Well, so one day, Mr. Comenetz gave an informal talk on the subject “Maps and Similes.”  A map, after all, is a simile of the world, or a small part of it.  (See, e.g., the Eschaton episode from Infinite Jest, where catastrophe breaks loose because one player ruthlessly lobs a ball at another, misunderstanding that the player’s body is not the coalition of countries she represents, but rather that coalition’s presence on the map, a simile for it.)

I asked Mr. Comenetz, “Why similes? Why not metaphors?”  His answer was something like this:

“Well, I don’t really trust metaphors.  They are necessarily untrue, aren’t they?  Saying this is this?  Of course it isn’t.  This is like this, sure.  But the servant’s brow is not a moody frontier.  King Edward hasn’t actually sped up the seasons, and made summer out of winter.  There’s a kind of preposterousness, you see, at work in every metaphor . . .”

2.

All apprentice writers struggle with finding their “voice.”  By voice, I think we mean the peculiar stamp that separates my writing from yours, and yours from hers, and hers from his; in other words, it’s one of those Potter Stewart-type things:  hard to define, but you know it when you see it.

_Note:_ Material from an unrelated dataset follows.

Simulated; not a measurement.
{"formula": "CrBe2", "space_group": "P6_3/mmc", "property": "Bader charges", "method": {"name": "r²SCAN, with Bader's analysis of the density", "program": "our DFT code", "known_error": "In our tests on over 100 crystals, our DFT code's and VASP's mean charges of an element differed by 0.01 e in the median, and by about 0.3 e at most, in perchlorates, where our DFT code's match a calculation with all the electrons."}, "notes": ["A Bader charge is not an oxidation state: in a salt it's usually smaller, and in an alloy it also counts how the atoms share the space.", "Our own script averages the atoms' charges, and gives any maximum of the density on a bond between two like atoms of a non-metal or metalloid to those atoms.", "The remaining notes are on the crystal's structure and ground state.", "A real form can lie above another if it is made at high pressure or temperature. DFT can also misrank two forms, as r²SCAN puts rutile above anatase, and hcp Co above bcc.", "r²SCAN puts the magnetic metals Cr, Fe and Co too low in energy beside many of their compounds, so one that has been made can seem unstable, most of all where that element is among its competing phases.", "In an intermetallic compound, boride, carbide or silicide of a transition metal, the gap in r²SCAN can be too wide as well as too narrow.", "r²SCAN can choose the wrong magnetic order, or give one to a crystal that really has none."], "caution": "Some of these results are doubtful; see the notes after them.", "values": {"mean_charges_e": {"Cr": 0.08, "Be": null}, "mean_basin_volumes_Å3": {"Cr": 12.8, "Be": 4.4}, "electrons_outside_the_atoms_per_formula_unit": null}, "structure": {"cell": {"a": 4.307, "c": 7.08}, "sites": [["Cr", "4f", "1/3", "2/3", 0.0646], ["Be", "2a", 0, 0, 0], ["Be", "6h", 0.8318, 0.6636, 0.25]], "relaxed_in": "r²SCAN", "starting_structure": "a calculated one from the Materials Project"}, "ground_state": {"method": "r²SCAN", "program": "our DFT code", "energy_above_hull_meV_per_atom": 12, "magnetic_order": "antiferromagnetic"}, "notes_on_the_results": {"notes": ["The density has maxima away from the nuclei, whose 1.91 electrons per formula unit belong to no atom.", "Some are so faint that a small change of the density could remove them. Be has +0.92 e with them and about +0.63 without, so its charge is not settled.", "The basins leave out 24% of the cell, where the density is under 0.001 electrons per bohr³ or belongs to no atom.", "The remaining notes are on the crystal's structure and ground state.", "The crystal lies 12 meV per atom above another structure of this formula, one from our own calculations in space group Fd-3m."]}, "run_times": {"this_property": ["Our DFT code, r²SCAN single point with Bader charges (12 atoms, 486 k-points, spin-polarised): 1.8 min on 4 vCPUs (AMD EPYC)."]}}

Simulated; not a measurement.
{"formula": "LiCoO2", "space_group": "R-3m", "property": "the elastic constants, and the bulk, shear and Young's moduli", "method": {"name": "small strains, starting from the crystal as relaxed in RPBE", "program": "our DFT code", "run_in": "RPBE", "as_run": ["Our DFT code strained the relaxed crystal, in RPBE."], "by_quantity": ["bulk modulus: RPBE, Hill's mean"], "in_general": "The cell is strained slightly along each independent direction, its atoms are relaxed, and the elastic constants are read from the stresses, in the ground state's own method and magnetic order. The moduli are Hill's means for a dense polycrystal at 0 K. They say how a perfect crystal gives at first, and nothing of when it yields or breaks. Our DFT code, VASP or ABINIT gives the forces and stresses, and our own scripts fit the constants to them. Outside our DFT code they also relax the atoms, and they correct VASP's stress for its cutoff."}, "notes": ["Our DFT code strained the relaxed crystal, in RPBE."], "values": {"bulk_modulus_in_GPa": 136, "shear_modulus_in_GPa": 78, "Young's_modulus_in_GPa": 196}, "structure": {"cell": {"a": 2.875, "c": 14.234}, "sites": [["Li", "3a", 0, 0, 0], ["Co", "3b", 0, 0, 0.5], ["O", "6c", 0, 0, 0.2386]], "relaxed_in": "RPBE", "starting_structure": "a measured one from the Crystallography Open Database"}, "notes_on_the_results": {"notes": ["Elastic constants in GPa (atoms relaxed under strains of about 1%, x along a and y in the plane of a and b): C₁₁ = 325, C₁₂ = 91.2, C₁₃ = 56.6, C₃₃ = 208, C₄₄ = 46.3, C₁₄ = −8.1.", "A polycrystal, by Hill's mean: bulk modulus 136 GPa, shear modulus 77.6 GPa, Young's modulus 196 GPa, Poisson's ratio 0.26."]}, "run_times": {"this_calculation": ["Our DFT code, RPBE relaxation in a fixed cell for the elastic constants, 4 runs (4 atoms, 500 k-points): from 5 s (4 steps) to 6 s (5 steps) on 4 vCPUs (Intel Xeon), summing to 21 s."]}}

Contrarily, one of the quickest ways to tell that a writer isn’t ready yet–that he or she still needs work–is when the writing can’t be separated out from the writing of others.  I see on the Twitter the complaints of people (slushpile trusties, for the most part) who are seeing page after page of transparent imitation:  lots of Cormac McCarthy wannabes, I hear; even a few Tao Lin apers, for reasons passing understanding.

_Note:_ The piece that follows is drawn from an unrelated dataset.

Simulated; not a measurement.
{"formula": "NbTcS4", "space_group": "Pm", "property": "orbital make-up of the electronic states", "method": {"name": "r²SCAN+rVV10, with Löwdin's projections of the states", "program": "our DFT code", "known_error": "In our tests on 61 crystals, our DFT code and VASP agreed within 0.05 eV on a centre and 1 point on a share nine times in ten, but another choice of orbitals often changes a share by 10 to 60% of itself, and typically moves a centre by 0.1 eV, or by 0.3 for an early metal's d and 0.7 for a metal's p."}, "notes": ["Our DFT code projects the states on free atoms' orbitals, made orthogonal by Löwdin's method, and our own script averages over energy, so counts and shares are approximate.", "A shell's centre is the mean energy of the middle 80% of its filled states, over all its element's atoms, and its marks are the means around their 10% and 90% points. Its count includes its share of the bonds, so a formally empty shell has one too.", "Energies are from the valence-band top, and states are counted down to −12 eV, or −17 for Nb 4d and S 3p. A shell may have gaps between its marks, so its centre is a mean and needn't be a level. Weight in a distant band can pull a mark far out, and the centre too.", "The shares of the highest filled and the lowest empty state are means over any states that are degenerate with them. Those within 0.3 eV can differ, since a flatter band nearby can outweigh that state.", "The rest of the states lies in shells that aren't named, such as most elements' outer s, or in no orbital, as between the atoms. Most metals' empty p shells aren't projected on, so their neighbours' counts and shares take in part of that weight."], "caution": "The crystal's structure or ground state is in some doubt; see the notes after the results.", "values": {"filled_shells": {"Nb 4d": {"electrons_per_atom": 4.1, "centre_eV": null, "lower_mark_eV": null, "upper_mark_eV": -1.1}, "Tc 4d": {"electrons_per_atom": 5.6, "centre_eV": -3.51, "lower_mark_eV": -6.0, "upper_mark_eV": -1.2}, "S 3p": {"electrons_per_atom": 4.3, "centre_eV": -3.82, "lower_mark_eV": -6.1, "upper_mark_eV": -1.7}}, "shares_within_0.3_eV_of_the_valence_band_top_percent": {"S 3p": 37, "Tc 4d": 31, "Nb 4d": 26, "the rest": 6}, "shares_within_0.3_eV_of_the_conduction_band_bottom_percent": {"Tc 4d": 69, "S 3p": 22, "Nb 4d": 5, "the rest": 4}, "shares_of_the_highest_filled_state_percent": {"S 3p": 35, "Tc 4d": 35, "Nb 4d": 23, "the rest": 7}, "shares_of_the_lowest_empty_state_percent": {"Tc 4d": 78, "S 3p": 14, "Nb 4d": 3, "the rest": 4}}, "structure": {"cell": {"a": 5.549, "b": 3.209, "c": 6.458, "beta": 107.12}, "sites": [["Nb", "1a", 0, 0, 0], ["Tc", "1b", 0.502, 0.5, 0.0002], ["S", "1a", 0.255, 0, 0.7515], ["S", "1a", 0.4249, 0, 0.2482], ["S", "1b", 0.7364, 0.5, 0.744], ["S", "1b", 0.9122, 0.5, 0.257]], "relaxed_in": "r²SCAN+rVV10", "starting_structure": "a guess, made by putting other elements into another crystal's structure, and relaxing or resizing it with learned potentials"}, "ground_state": {"method": "r²SCAN+rVV10", "program": "our DFT code", "energy_above_hull_meV_per_atom": 0, "magnetic_order": "none"}, "notes_on_the_results": {"notes": ["Part of Nb 4d lies far down, among the s bands, which pull its lower mark down to −10.1 eV, and can pull its centre too, which comes out at −3.65 eV, so neither is given as a value.", "The remaining notes are on the crystal's structure and ground state.", "In r²SCAN+rVV10, a gap as narrow as this crystal's is often half the real one, or less."]}, "run_times": {"this_property": ["Our DFT code, r²SCAN+rVV10 single point with density of states (6 atoms, 270 k-points, 1,683-point k-mesh for the density of states): 15 s on 16 vCPUs (AMD EPYC)."]}}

To these writers, I could not be more sympathetic.  My earliest serious attempts at fiction-writing were themselves parrotings of Cormac McCarthy that would curl your toes.  Here, let me show you:

The young man’s steady, rhythmic cries were the dominant sound in the room, as if he held the floor in a parliament of grief.  Steadily those of his wife seeped in, filling the spaces between his with her coarse, dynamic sobs.  The man’s cries like grunts and the woman’s like moans, the silence of the elders surrounding and supporting them like as the cold bleak of space to a chaotic and liferidden planet.

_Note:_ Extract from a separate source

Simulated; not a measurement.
{"formula": "La8NiAl2", "space_group": "C2/m", "property": "plasma frequency and Fermi velocity", "method": {"name": "r²SCAN", "program": "The DFT code and BoltzTraP2 26.3.1", "known_error": "In our tests on 28 metals, its plasma frequencies missed the measured ones by 13% in the median and were mostly too high, most of all in the magnets Fe and FeSn, at 1.7 and 2.6 times the measured."}, "notes": ["BoltzTraP2 interpolated the bands from 4016 irreducible k-points. The sums over the Fermi surface are at 300 K, without spin–orbit coupling. The plasma frequency is Drude's, unscreened. All electrons are taken to have one mean free path λ, which isn't calculated. Correlations that make electrons heavier are left out."], "structure": {"cell": {"a": 18.906, "b": 5.447, "c": 6.852, "beta": 110.64}, "sites": [["La", "4i", 0.0903, 0, 0.4023], ["La", "4i", 0.1514, 0, 0.9307], ["La", "4i", 0.2855, 0, 0.7476], ["La", "4i", 0.4937, 0, 0.2141], ["Ni", "2a", 0, 0, 0], ["Al", "4i", 0.3268, 0, 0.3109]], "relaxed_in": "r²SCAN", "starting_structure": "a calculated one from the Alexandria database"}, "values": {"plasma_frequency_eV": 2.39, "rms_fermi_velocity_1e5_m_per_s": 2.57, "resistivity_times_mean_free_path_1e-16_ohm_m2": 23.7, "lowest_plasma_frequency_eV": 2.02, "highest_plasma_frequency_eV": 2.6, "resistivity_times_mean_free_path_along_best_axis_1e-16_ohm_m2": 20.1, "resistivity_times_mean_free_path_along_worst_axis_1e-16_ohm_m2": 30.7}, "ground_state": {"method": "r²SCAN", "program": "dft", "energy_above_hull_meV_per_atom": 20, "magnetic_order": "none"}, "notes_on_the_results": {"notes": ["The plasma frequency is 2.60 eV at 22° from the normal to the ab plane, 2.52 at 5° from [10−1] and 2.02 along b, with a root mean square of 2.39. On their own k-mesh, these sums have 0.99 states per eV and atom at the Fermi level.", "The resistivity times λ is 20.1 × 10⁻¹⁶ Ω m² at 25° from [101], 22.6 at 25° from c and 30.7 along b, with a harmonic mean of 23.7."]}, "run_times": {"this_property": ["r²SCAN single point with band energies, 11 runs (11 atoms, 144 k-points): from 17 s (bands at 70 k-points) to 73 s (bands at 1,338 k-points) on 16 vCPUs (AMD EPYC), summing to 7.8 min.", "BoltzTraP2, band interpolation and Boltzmann transport, 4 runs (11 atoms, 8 bands): from 3 s (70 irreducible k-points) to 10 s (1,334 irreducible k-points) on 4 vCPUs (AMD EPYC), summing to 20 s.", "BoltzTraP2, band interpolation and Boltzmann transport (11 atoms, 8 bands, 4,016 irreducible k-points): 34 s on 32 vCPUs (AMD EPYC).", "Together these used 2.4 vCPU-hours."]}}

Ye gods:  “like as the cold bleak of space”?  “a chaotic and liferidden planet”?

In my defense, however, this is how it gets done.  Remember in Finding Forrester, how Sean Connery jumpstarts the young guy’s writing by having him re-type one of his (Sean’s) old essays?  We’re all doing that, in the beginning.  We imitate writers in order to learn.  Hunter Thompson used to copy out lines from Gatsby on his typewriter.  He wanted to feel the rhythm of those words, as they came out, letter by letter; he wanted to know how it felt to have prose like that jump into being, underneath his own fingers.

This is natural, this is what John Cheever called “the parturition of a writer.”  Each apprentice takes bits and pieces of the masters and builds up a kind of jury-rigged scaffolding, like one of those wobbly towers made of pianos and bird cages you see in old cartoons.  You can reach a nice altitude on something like that, but it’s treacherous.  To create good and original prose, one needs sturdier footing.

3.

Mr. Comenetz’s preference for simile over metaphor is idiosyncratic, reasoned, hard to argue with, and slightly, just slightly, insane.  If one is abandoning metaphor because all metaphors are preposterous lies, then one must abandon all fiction, if one means to be consistent.  Clearly, Mr. Comenetz didn’t mean for his point to go that far.

This preference of his, however, is a perfect example of the little stylistic choices a writer must make, the scruples of taste she must develop, in order to gain a voice.  In short, I think a writer’s voice is simply what happens when he or she applies private rules–a kind of second grammar.

It will be easier to elaborate if I give an example from my own private rules.  Me, I adhere as strictly as I can to the common notions of spelling and punctuation.  This wasn’t always the case with me.  Back when I was drunk on McCarthy, I slammed words together and ditched quotation marks all day long.  This was not a stylistic choice, however; this was not the application of my own private rules.  I had not worked through any process like the one by which McCarthy decided to use enjambment-coinages like “scabbedover” and “rubymeated,” and neither did I have any good reason to leave off punctuation marks.  I was imitating, superficially.  I wasn’t getting past the appearances to find the solid form beneath, and that was fine:  I hadn’t earned that yet.  I hadn’t done enough reading or enough writing to earn that.  By the time I had, though, I’d learned an important truth about myself:  I need as much structure as I can get.  I need the safety of it.  I’m not a tightrope walker:  I take hiiigh steps anytime I get off an escalator.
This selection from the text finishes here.